In many ways, America would go on to help shape that ’70s singer-songwriter thing with hits “A Horse With No Name,” “Ventura Highway,” “Tin Man,” “I Need You” and “Sister Golden Hair.” Despite its red-white-and-blue moniker, the band actually started out in the U.K., where it was signed by Warner Bros. Records. Early on, the group found an audience as it toured around England opening for the likes of The Who and Pink Floyd.
Actually, it was the success of its debut album and hit single “A Horse With No Name” overseas that caught the ear of their label’s parent company stateside. However, what the Los Angeles-office failed to realize was the album didn’t contain the hit single. You see, America kept writing after its first album hit the stores, with the U.K. label deciding to release “A Horse With No Name” as a single. That’s why Beckley said the initial pressing of “America,” without the definitive folk song, remains a collector’s item today.
“I think there was a lot of magic on that first album,” Beckley said. “It was very strong with things like ‘Sandman,’ ‘Three Roses’ and ‘Riverside’ and of course later with ‘Horse.’ That’s as big as you can get on a record, but I think what we did was build on that as opposed to trying to equal it. In fairly rapid succession, we started to build a catalog of stuff. The second album had ‘Ventura Highway’ and ‘Don’t Cross the River.’ And as we built this thing, we managed to hold and, if anything, add fans. We were basically teenagers, and it could have gone pretty wrong, pretty fast.
“In fact, we won the Best New Artist Grammy Award, and that’s very often a tough thing to follow if you look at the list of people who won it, but we did OK. It was a good year, too. We were up against The Eagles, Loggins & Messina, Harry Chapin and John Prine.”
Today, America often finds itself playing on package bills with its peers.

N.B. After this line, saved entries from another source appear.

Compound & Space group & System & Functional & Remark & Result \\
\hline
Y$_{5}$Si$_{3}$ & I4/mcm & neutral nitrogen at an interstitial site, calculated in a cell of 32 atoms & r2SCAN meta-GGA & - & density of states within about 0.4 eV of the Fermi level 0.892 states/eV per atom \\
GeSi$_{12}$C$_{3}$ & Cm & boron substitutional on carbon (site 1 of 3), on 1 of 6 sublattice sites & DFT (PBEsol) & - & lattice constant a 24.27 Å; lattice constant b 3.469 Å; lattice constant c 6.281 Å; mean distance from the doped site to its 4 nearest neighbours 2.029 Å; change in volume per atom 0.773 % \\
1T-titanium(IV) selenide & - & magnesium substitutional on titanium, on 1 of 9 sublattice sites & vdW-DF2 & doubtful: it includes the strain energy of another functional's geometry & substitution energy 1.51 eV \\
ScBiS$_{3}$ & P2$_{1}$/m & phosphorus substitutional on sulfur (next to 3 Bi), on 1 of 24 sublattice sites & AM05 & doubtful: it includes the strain energy of another functional's geometry & substitution energy 2.09 eV \\
UCuSb$_{2}$ & P4/nmm & - & HSE06 hybrid DFT & - & computed band gap 0.00 eV \\
ordered Cd$_{0.5}$Hg$_{0.5}$Te & P2$_{1}$/c & 2D sheet, number of layers: 2 & HSE12 & - & computed band gap 1.76 eV \\
LaNiRuGe$_{2}$ & F222 & - & HSE06 hybrid DFT & - & volume 17.9 Å³ per atom \\
Sr$_{2}$PtZn$_{7}$ & P-4m2 & - & optB88-vdW & - & density of states within about 0.4 eV of the Fermi level 0.473 states/eV per atom \\
(11-20)-oriented Nb$_{4}$AlGeC$_{2}$ surface & P-6m2 & 6.3 Å thick film & r2SCAN meta-GGA & - & mean distance to the nearest neighbour 2.246 Å; distance between the film's outermost nuclei 5.125 Å; shortest distance between two atoms 2.059 Å \\
TiSnS$_{3}$Se & Cm & 2D sheet, 1-layer & DFT-LDA & doubtful & work function 6.42 eV \\
GeSiN$_{2}$O & Pc & sulfur substitutional on nitrogen (site 1 of 4), on 1 of 16 sublattice sites & DFT (PBEsol) & - & net spin moment of the cell 0.917 μB; largest spin moment on one atom 0.165 μB \\
Au3Cu & Pm-3m & Ag substituting for Au, 1 in 24 & HSE06 hybrid DFT & - & density of states within about 0.4 eV of the Fermi level 0.238 states/eV per atom \\
Mg$_{12}$RhIn$_{3}$ & P4/mmm & thallium substitutional on indium (site 2 of 2), on 1 of 6 sublattice sites & r2SCAN meta-GGA & - & lattice constant a 4.422 Å; lattice constant c 17.16 Å; mean distance from the doped site to its 12 nearest neighbours 3.161 Å; change in volume per atom 0.148 % \\
ordered Bi$_{2}$S$_{0.5}$Te$_{2.5}$ & P1 & selenium substitutional on tellurium (site 5 of 5), on 1 of 15 sublattice sites & HSE06+D3(BJ) & - & computed widest gap near the Fermi level 0.944 eV; computed gap between filled and empty levels 0.944 eV \\
(11-20)-oriented FrScSe$_{2}$ surface & P6$_{3}$/mmc & 4.0 Å thick film & DFT (PBEsol) & - & ionization potential 4.84 eV \\
(0 1 0)-oriented Cr$_{4}$N surface & Fdd2 & 6.9 Å thick film & HSE06 hybrid DFT & - & work function 3.63 eV \\
MgZrRh & P4/nmm & indium substitutional on magnesium, on 1 of 18 sublattice sites & DFT (PBEsol) & - & substitution energy -0.18 eV \\
(1 0 0)-oriented Pt$_{4}$Pd$_{4}$Bi surface & I4/mmm & 8.5 Å thick film & r2SCAN meta-GGA & doubtful: the average over energy may be far from the value at the Fermi level itself, and can even change the other way & density of states within about 0.2 eV of the Fermi level 1.024 states/eV per atom \\
YRu$_{2}$Zn$_{2}$C & P4/mmm & neutral interstitial zinc, relative to the pure elements, supercell of 24 atoms & DFT (PBEsol) & - & defect formation energy 2.39 eV \\
In$_{3}$Al$_{4}$P$_{2}$As$_{5}$ & Cm & - & HSE06 hybrid DFT & - & computed widest gap near the Fermi level 2.023 eV; computed gap between filled and empty levels 2.023 eV \\
Zr$_{3}$NbAl$_{2}$C$_{2}$ & P3m1 & - & EV93 & - & density of states within about 0.2 eV of the Fermi level 0.382 states/eV per atom \\
ordered Pt$_{3}$Si$_{0.75}$Ge$_{0.25}$ & P-42m & - & DFT (PBEsol) & - & density of states within about 0.4 eV of the Fermi level 0.387 states/eV per atom; highest zone-centre vibration of the computed cell 407.7 cm⁻¹ \\
(1 1 0)-oriented IrPtSi surface & F-43m & 11.9 Å thick film & DFT (PBEsol) & - & computed band gap 0.00 eV \\
ordered GeS$_{1.5}$Se$_{0.5}$ & Cm & - & GW (G₀W₀@r²SCAN) & - & computed widest gap near the Fermi level 3.361 eV; computed gap between filled and empty levels 3.361 eV \\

This was the case last month when the band traveled to Japan to open for its good friends The Beach Boys.
Singer and guitarist Dewey Bunnell said over the decades, America probably toured the most alongside the Brian Wilson-led act.
“That was great. We’re huge fans, and they’re kind of our mentors,” said Bunnell, calling from outside of Houston. “It’s great to see Brian with Mike [Love] and Al [Jardine] again. We’re just a ton older, but it’s a nice thing to know that continuum is in place.”
That continuum continues when America comes to Youngstown on Friday for a show at Stambaugh Auditorium. Bunnell said the current set features a new video presentation and a loose set list that includes album cuts and extended versions of “A Horse With No Name” and “Sister Golden Hair.”
“Audiences are generally surprised,” Bunnell said. “That’s why we’re working still 42 years into this thing. It’ll be a great night.”